*Exercise description*. Print the first line of the material below and each line after it, exactly as written, ending with the line that contains "r²SCAN run on".
=== Task material ===
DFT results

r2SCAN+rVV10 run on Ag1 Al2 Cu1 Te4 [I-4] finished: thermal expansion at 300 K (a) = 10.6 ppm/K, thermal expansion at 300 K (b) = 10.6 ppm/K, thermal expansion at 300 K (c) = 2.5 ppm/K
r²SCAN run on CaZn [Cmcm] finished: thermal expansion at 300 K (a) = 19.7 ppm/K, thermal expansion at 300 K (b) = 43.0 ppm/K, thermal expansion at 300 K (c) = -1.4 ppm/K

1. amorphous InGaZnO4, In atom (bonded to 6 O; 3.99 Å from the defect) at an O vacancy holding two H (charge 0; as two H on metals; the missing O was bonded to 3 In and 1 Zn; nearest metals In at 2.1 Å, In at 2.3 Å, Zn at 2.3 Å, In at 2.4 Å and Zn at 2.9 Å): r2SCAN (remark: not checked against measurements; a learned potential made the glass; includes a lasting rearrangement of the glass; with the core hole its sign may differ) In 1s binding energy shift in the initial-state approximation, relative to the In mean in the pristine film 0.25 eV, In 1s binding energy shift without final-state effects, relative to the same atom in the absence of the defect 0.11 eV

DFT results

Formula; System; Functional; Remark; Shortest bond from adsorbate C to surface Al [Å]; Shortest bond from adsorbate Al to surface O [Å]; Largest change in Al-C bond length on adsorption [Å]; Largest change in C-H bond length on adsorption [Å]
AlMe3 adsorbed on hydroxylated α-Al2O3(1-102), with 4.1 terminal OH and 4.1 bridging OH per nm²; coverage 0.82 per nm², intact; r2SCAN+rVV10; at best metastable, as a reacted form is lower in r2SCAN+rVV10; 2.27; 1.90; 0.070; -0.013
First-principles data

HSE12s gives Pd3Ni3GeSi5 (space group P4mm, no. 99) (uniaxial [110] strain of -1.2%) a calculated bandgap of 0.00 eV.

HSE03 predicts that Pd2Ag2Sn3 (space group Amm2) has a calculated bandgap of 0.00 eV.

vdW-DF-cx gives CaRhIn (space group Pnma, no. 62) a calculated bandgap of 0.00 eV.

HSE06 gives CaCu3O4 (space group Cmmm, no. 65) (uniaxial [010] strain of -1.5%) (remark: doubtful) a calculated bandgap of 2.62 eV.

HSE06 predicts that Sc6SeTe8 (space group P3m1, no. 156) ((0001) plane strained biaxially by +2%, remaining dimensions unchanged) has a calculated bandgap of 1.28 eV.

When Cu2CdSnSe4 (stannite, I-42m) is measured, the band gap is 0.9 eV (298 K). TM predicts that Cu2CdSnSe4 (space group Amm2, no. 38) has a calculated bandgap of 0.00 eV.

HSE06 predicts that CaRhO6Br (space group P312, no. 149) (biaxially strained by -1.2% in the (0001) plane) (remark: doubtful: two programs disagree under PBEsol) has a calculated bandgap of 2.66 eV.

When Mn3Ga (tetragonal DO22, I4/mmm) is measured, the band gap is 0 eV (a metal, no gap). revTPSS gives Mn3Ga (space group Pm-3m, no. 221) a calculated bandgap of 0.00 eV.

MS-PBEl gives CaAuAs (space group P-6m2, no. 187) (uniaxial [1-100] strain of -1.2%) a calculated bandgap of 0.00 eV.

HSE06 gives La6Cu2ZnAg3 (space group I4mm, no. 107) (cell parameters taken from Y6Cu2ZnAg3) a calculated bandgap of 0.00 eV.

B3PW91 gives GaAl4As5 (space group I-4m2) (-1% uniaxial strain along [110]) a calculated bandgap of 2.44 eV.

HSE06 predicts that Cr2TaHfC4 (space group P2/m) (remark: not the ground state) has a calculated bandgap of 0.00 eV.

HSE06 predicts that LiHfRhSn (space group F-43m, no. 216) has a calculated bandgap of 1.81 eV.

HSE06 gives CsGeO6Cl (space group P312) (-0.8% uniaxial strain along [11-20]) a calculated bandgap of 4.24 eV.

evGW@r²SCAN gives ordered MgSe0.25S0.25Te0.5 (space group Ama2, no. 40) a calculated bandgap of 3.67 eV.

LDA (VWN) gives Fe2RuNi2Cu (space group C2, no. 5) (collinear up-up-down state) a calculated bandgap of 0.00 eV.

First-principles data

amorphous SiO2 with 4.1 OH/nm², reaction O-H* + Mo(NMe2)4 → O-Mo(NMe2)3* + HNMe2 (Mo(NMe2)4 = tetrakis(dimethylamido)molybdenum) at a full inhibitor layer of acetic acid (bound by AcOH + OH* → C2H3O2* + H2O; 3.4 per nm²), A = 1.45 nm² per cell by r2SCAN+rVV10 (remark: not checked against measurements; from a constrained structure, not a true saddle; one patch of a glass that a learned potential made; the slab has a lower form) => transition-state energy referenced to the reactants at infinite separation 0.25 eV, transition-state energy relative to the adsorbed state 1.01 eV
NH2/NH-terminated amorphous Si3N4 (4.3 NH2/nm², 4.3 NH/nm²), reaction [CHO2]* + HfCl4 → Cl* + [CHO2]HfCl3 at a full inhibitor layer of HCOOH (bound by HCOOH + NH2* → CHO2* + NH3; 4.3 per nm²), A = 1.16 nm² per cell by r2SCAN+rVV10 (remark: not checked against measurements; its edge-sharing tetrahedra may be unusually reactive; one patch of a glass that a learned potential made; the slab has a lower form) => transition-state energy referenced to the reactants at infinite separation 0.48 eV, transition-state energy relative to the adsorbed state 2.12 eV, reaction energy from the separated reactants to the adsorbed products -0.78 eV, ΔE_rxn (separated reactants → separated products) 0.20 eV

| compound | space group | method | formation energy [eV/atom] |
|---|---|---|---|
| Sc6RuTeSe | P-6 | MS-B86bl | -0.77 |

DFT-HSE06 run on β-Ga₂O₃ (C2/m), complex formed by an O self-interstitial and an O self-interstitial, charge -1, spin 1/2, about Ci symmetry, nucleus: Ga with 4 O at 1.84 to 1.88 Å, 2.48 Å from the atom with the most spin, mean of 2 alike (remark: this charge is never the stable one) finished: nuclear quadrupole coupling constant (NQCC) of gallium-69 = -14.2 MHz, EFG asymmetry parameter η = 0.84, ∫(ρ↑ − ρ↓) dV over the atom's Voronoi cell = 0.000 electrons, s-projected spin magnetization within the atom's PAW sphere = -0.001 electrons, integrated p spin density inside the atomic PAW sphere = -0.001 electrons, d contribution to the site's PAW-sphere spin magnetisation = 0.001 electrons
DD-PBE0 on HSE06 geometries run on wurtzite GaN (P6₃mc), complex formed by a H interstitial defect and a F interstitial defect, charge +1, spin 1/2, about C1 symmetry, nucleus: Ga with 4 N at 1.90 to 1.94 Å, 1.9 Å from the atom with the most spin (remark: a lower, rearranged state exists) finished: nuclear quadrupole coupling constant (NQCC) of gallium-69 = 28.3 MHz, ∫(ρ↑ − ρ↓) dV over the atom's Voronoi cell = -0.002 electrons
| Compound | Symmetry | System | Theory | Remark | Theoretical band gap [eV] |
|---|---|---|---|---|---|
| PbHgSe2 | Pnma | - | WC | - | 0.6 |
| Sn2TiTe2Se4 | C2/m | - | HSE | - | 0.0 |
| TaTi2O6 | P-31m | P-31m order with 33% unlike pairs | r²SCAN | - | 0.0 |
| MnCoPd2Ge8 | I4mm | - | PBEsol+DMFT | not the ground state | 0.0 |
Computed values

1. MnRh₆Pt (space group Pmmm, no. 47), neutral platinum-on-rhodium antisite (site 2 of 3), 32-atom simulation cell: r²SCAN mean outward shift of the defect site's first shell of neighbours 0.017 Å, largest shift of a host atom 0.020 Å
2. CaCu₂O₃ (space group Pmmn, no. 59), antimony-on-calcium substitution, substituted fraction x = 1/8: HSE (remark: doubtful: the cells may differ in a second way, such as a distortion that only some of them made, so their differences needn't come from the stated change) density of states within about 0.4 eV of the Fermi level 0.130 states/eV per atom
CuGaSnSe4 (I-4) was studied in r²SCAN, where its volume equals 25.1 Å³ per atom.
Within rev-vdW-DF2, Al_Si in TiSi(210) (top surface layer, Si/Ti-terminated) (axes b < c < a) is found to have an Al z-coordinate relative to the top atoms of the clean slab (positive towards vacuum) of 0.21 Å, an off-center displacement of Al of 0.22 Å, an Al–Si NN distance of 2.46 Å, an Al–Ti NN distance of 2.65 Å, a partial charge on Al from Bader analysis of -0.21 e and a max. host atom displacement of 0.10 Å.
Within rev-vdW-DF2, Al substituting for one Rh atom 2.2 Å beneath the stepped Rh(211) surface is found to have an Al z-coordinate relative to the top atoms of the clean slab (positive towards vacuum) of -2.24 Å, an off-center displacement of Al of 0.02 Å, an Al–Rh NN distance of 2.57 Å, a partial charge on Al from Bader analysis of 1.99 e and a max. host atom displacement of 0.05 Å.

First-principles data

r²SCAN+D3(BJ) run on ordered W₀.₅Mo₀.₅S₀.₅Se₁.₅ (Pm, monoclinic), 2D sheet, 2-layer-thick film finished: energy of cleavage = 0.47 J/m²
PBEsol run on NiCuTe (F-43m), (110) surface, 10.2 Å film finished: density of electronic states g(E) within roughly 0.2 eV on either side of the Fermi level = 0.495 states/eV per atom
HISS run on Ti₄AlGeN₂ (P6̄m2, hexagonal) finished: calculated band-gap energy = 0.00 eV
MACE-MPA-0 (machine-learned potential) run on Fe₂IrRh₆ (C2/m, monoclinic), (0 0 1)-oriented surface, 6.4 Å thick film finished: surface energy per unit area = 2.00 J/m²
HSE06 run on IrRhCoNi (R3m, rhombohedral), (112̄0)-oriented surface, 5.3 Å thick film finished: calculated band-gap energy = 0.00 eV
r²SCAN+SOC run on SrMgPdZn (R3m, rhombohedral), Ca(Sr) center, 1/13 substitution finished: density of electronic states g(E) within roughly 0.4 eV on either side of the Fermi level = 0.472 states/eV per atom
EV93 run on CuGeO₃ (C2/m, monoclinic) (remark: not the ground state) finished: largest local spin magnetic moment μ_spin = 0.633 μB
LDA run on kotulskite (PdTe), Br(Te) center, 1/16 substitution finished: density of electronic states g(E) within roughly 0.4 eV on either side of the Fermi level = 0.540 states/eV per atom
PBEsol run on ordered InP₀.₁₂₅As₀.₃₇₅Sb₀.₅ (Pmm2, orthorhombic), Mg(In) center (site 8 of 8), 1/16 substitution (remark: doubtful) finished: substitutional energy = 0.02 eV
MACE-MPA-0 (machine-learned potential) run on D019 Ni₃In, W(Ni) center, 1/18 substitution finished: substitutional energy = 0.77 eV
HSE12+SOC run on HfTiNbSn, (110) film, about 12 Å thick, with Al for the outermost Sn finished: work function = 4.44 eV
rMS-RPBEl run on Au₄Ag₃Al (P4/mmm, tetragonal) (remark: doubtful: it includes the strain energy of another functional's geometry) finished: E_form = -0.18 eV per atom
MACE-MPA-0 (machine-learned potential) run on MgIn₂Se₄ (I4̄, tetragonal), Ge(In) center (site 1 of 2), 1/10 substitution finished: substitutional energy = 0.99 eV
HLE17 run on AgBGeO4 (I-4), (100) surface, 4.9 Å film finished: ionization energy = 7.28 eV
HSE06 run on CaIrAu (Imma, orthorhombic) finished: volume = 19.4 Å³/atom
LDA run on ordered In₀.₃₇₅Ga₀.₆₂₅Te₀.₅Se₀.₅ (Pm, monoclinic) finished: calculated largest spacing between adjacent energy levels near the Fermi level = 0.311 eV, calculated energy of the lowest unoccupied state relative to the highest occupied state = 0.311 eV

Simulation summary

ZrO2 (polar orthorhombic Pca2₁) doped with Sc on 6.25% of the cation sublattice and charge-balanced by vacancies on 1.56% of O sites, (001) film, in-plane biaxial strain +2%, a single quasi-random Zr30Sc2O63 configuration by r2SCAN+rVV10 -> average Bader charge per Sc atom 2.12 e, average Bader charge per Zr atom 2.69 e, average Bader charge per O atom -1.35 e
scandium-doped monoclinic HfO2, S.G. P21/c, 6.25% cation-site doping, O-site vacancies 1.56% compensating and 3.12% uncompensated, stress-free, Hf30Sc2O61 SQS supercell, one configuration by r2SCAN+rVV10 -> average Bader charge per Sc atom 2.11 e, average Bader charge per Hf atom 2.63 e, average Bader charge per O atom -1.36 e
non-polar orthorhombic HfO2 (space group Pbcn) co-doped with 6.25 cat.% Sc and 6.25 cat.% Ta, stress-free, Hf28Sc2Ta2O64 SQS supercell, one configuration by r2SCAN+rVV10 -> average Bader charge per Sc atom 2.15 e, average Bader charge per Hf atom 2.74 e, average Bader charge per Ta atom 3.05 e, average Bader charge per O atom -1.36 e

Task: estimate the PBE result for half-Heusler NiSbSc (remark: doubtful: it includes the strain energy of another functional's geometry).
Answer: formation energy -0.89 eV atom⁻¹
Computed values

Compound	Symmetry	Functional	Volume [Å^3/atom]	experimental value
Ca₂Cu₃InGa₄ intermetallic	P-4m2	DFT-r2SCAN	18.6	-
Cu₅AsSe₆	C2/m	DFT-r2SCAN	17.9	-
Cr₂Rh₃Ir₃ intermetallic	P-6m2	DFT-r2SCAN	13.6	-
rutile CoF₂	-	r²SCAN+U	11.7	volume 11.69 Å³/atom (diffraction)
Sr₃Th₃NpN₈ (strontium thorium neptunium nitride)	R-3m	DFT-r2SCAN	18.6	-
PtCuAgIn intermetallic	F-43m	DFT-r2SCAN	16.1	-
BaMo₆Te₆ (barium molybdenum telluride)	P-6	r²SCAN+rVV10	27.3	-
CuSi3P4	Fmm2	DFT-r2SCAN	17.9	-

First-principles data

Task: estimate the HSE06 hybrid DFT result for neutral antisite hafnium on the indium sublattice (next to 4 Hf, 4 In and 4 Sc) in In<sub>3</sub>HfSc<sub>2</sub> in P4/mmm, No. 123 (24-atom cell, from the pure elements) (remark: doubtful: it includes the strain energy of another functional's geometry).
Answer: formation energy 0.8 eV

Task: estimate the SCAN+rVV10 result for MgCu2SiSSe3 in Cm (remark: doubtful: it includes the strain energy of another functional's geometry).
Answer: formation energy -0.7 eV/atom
===
*Result*.
DFT results

r2SCAN+rVV10 run on Ag1 Al2 Cu1 Te4 [I-4] finished: thermal expansion at 300 K (a) = 10.6 ppm/K, thermal expansion at 300 K (b) = 10.6 ppm/K, thermal expansion at 300 K (c) = 2.5 ppm/K
r²SCAN run on CaZn [Cmcm] finished: thermal expansion at 300 K (a) = 19.7 ppm/K, thermal expansion at 300 K (b) = 43.0 ppm/K, thermal expansion at 300 K (c) = -1.4 ppm/K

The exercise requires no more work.